_Tom
1
Hi,
i made this really simple Kernel to emulate a deferred light shader:
__global__ void deferredLigthingPassKernel
(
Normal* screenNormals,
Pixel* lightOut,
float intensity,
Color32 lightColor,
Normal lightDirection
)
{
uint i = threadIdx.x + blockIdx.x * blockDim.x;
Normal normal = screenNormals[i];
float light = saturate(dot( normal, -lightDirection ));
lightOut[i] += make_pixel(lightColor) * light * intensity;
}
The strange in this is that the global stores are NEVER coalesced, making an huge hit on performance…
this shouldn’t happen because Pixel is explicitly aligned(16), there aren’t any branches, or any scatter… actually, it’s what the GPU is designed for.

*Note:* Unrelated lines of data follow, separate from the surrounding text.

1. AuGa5Te8 (space group #111): SG4 formation energy per atom -0.2 eV/atom
2. (100) WMoC2 surface (space group #44), slab thickness = 4.3 Å: DFT-PBEsol electron work function 4.5 eV
3. (001) Mg3PdAu surface (space group #63), slab thickness = 9.4 Å: DFT (LDA) (remark: doubtful: it includes the strain energy of another functional's geometry) surface formation energy 1.2 J/m²
4. CuAl2Se3I (space group #8): DFT-r2SCAN unit-cell parameter a 13.19 Å, b lattice parameter 3.898 Å, c lattice constant 7.007 Å, angle β between the conventional lattice vectors a and c 99.28 degrees
5. In5N4P (space group R3m), (11-20) surface, 5.4 Å film: HSE12 ionization potential (IP) 5.6 eV
6. Co7Ge4 (space group P-6m2): DFT-PBEsol N(E) within ~0.4 eV of E_F 1.201 states/eV per atom, DOS spin polarization near E_F -26.36 %, highest spin magnetic moment among all atomic sites 1.006 μ_B
7. TaWSe2Te2 (space group P3m1): DFT-HSE06 N(E) within ~0.4 eV of E_F 0.331 states/eV per atom
8. scheelite calcium tungstate, Sr atom occupying a Ca lattice site, x_Sr = 12.5%: DFT-HSE06 calculated largest gap near E_F 5.628 eV, calculated E_LUMO − E_HOMO 5.628 eV
9. NiAs-type aluminum arsenide (space group #194), Ni atom occupying an Al lattice site, 1 in every 18 substituted: DFT-r2SCAN N(E) within ~0.4 eV of E_F 0.220 states/eV per atom
10. Cr4Ru (space group #87): OFR2 volume 12 Å³ per atom
11. (110) FeCo5 surface (space group #123), slab thickness = 3.5 Å: PBEsol+DMFT max. long-lived d moment (PM state) 2.604 μ_B, maximum equal-time d-shell moment 2.807 μ_B
12. Co6GaAl5 (space group #65), neutral Co-site vacancy (next to 6 Al and 2 Ga), 36 atoms/cell: r2SCAN-L (remark: doubtful: the average over energy may be far from the value at the Fermi level itself, and can even change the other way) N(E) within ~0.4 eV of E_F 0.431 states/eV per atom
13. Ru (ruthenium) (space group #166), neutral interstitial H atom, 36-site supercell, all Δμ = 0 relative to the elemental phases: r2SCAN+D3(BJ)-ATM+SOC (remark: doubtful: it includes the strain energy of another functional's geometry) formation energy 0.2 eV
14. Hf2Ti2VSe10 (space group #12), free-standing 2D crystal, number of layers: 1: HSEsol (remark: doubtful: this k-mesh is coarse for a metal) electron work function 6.0 eV
15. ZrNi4In (space group #216), Cd atom occupying an In lattice site, 1 in every 4 substituted: DFT (LDA) (remark: doubtful: it includes the strain energy of another functional's geometry) ΔE_sub 0.2 eV
16. CsKPt2O4 (space group Amm2), (010) surface, 12.7 Å film: DFT-HSE06 N(E) within ~0.2 eV of E_F 0.410 states/eV per atom
17. D019 Fe3Ga: DFT-HSE06 total spin moment m_s of the cell 50.45 μ_B, highest spin magnetic moment among all atomic sites 2.990 μ_B; vs expt.: Fe3Ga (Fm-3m): ordered moment = 2.18 μB (for Fe, 298 K, site D)
18. Ni2HfGe2 (space group #129): DFT (LDA) (remark: doubtful: it includes the strain energy of another functional's geometry) formation energy per atom -0.6 eV/atom
19. Ca3ZnN (space group #221), S atom occupying a N lattice site, 1 in every 8 substituted: DFT-r2SCAN unit-cell parameter a 4.933 Å, average bond length at the dopant site (6 nearest neighbors) 2.667 Å, per-atom volume change ΔV/V_0 4.016 %
20. Pd5Au2Ag (space group #55), neutral Pd-site vacancy (site 3 of 3), 32-site supercell, all Δμ = 0 relative to the elemental phases: DFT-PBEsol formation energy 1.3 eV
21. CaMg2Cu4, (100) surface slab, ca. 13 Å thick, in the ordered crystal's own setting, outermost Cu sites occupied by Li: DFT-r2SCAN electron work function 2.9 eV
22. WPd7 (space group #139), Cu atom occupying a Pd lattice site (next to 8 Pd and 4 W), x_Cu = 7.14%: DFT-r2SCAN N(E) within ~0.4 eV of E_F 0.791 states/eV per atom
23. (100) La2Pd2In surface (space group #127), slab thickness = 7.8 Å: DFT-PBEsol surface formation energy 1.3 J/m²
24. MgCdSTe (space group Pmm2), neutral S-on-Te antisite, 32-atom cell, from the pure elements: optB88-vdW (remark: doubtful: it includes the strain energy of another functional's geometry) formation energy -1.1 eV
25. ThCr2Si2-type SmCo2Si2: DFT-HSE06 calculated band gap E_g 0.0 eV
26. Pb2Bi2Se5 (space group #164): r2SCAN+rVV10 unit-cell parameter a 4.227 Å, c lattice constant 16.88 Å; vs expt.: a = 4.22, c = 16.42 Å (Pb2Bi2Se5 type)
27. MgIrGe (space group #129): MACE-MPA-0 (machine-learned potential) formation energy per atom -0.5 eV/atom
28. Na2TlPS4 (space group I-42m), (100) surface, 14.1 Å film: r2SCAN+rVV10 calculated band gap E_g 2.8 eV
29. Hg2Zn5S6Te (space group #160), neutral Zn-site vacancy (site 5 of 5), 42-site supercell, all Δμ = 0 relative to the elemental phases: DFT-r2SCAN (remark: doubtful) formation energy 2.0 eV
30. CsRb3Ba4As2Sb2 (space group #107): vdW-DF3-opt2 (remark: doubtful: it includes the strain energy of another functional's geometry) formation energy per atom -0.8 eV/atom
31. Y6PSe3S2 (space group C2/m), (010) surface, 11.8 Å film: PET-OMat-S (machine-learned potential) surface formation energy 0.8 J/m²
32. ScPd (space group Cmcm): DFT-HSE06 N(E) within ~0.2 eV of E_F 0.547 states/eV per atom, average band velocity magnitude at E_F 5.112 10⁵ m/s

Maybe this is because screenNormals and ligthOut point actually to the same memory?
Difficult to say without knowing the fields of “normal” and “lightout”
_Tom
3
Normal is a typedef of float4; Pixel contains 4 floats so it’s identical to a float4… they should both be aligned-16.
It may be worth trying with two different arrays and running it through the profiler…
_Tom
5
I finally tried with two completely distinct buffers, and the result is still not coalesced.
Here’s the updated code:
__global__ void deferredLigthingPassKernel
(
Normal* screenNormals,
Pixel* lightOut
)
{
uint i = threadIdx.x + blockIdx.x * blockDim.x;
Normal normal = screenNormals[i];
Pixel final = make_pixel(0,0,0,0);
//do light computation for each directional light (always affecting)
#pragma unroll 2
for( uint i = 0; i < directLightNb; ++i)
{
final += directLight[i].diffuse *
saturate(dot( normal, -directLight[i].direction )) *
directLight[i].intensity;
}
__syncthreads();
lightOut[i] = final;
}
As there’s only one gld and only one gst, using the “default” index, i think this HAS to be coalesced.
Also it gives me ~14000 branches, even if the lights are always the same 2 and the loop should be unrolled.
Maybe it’s my 8600GT that can’t do these optimizations?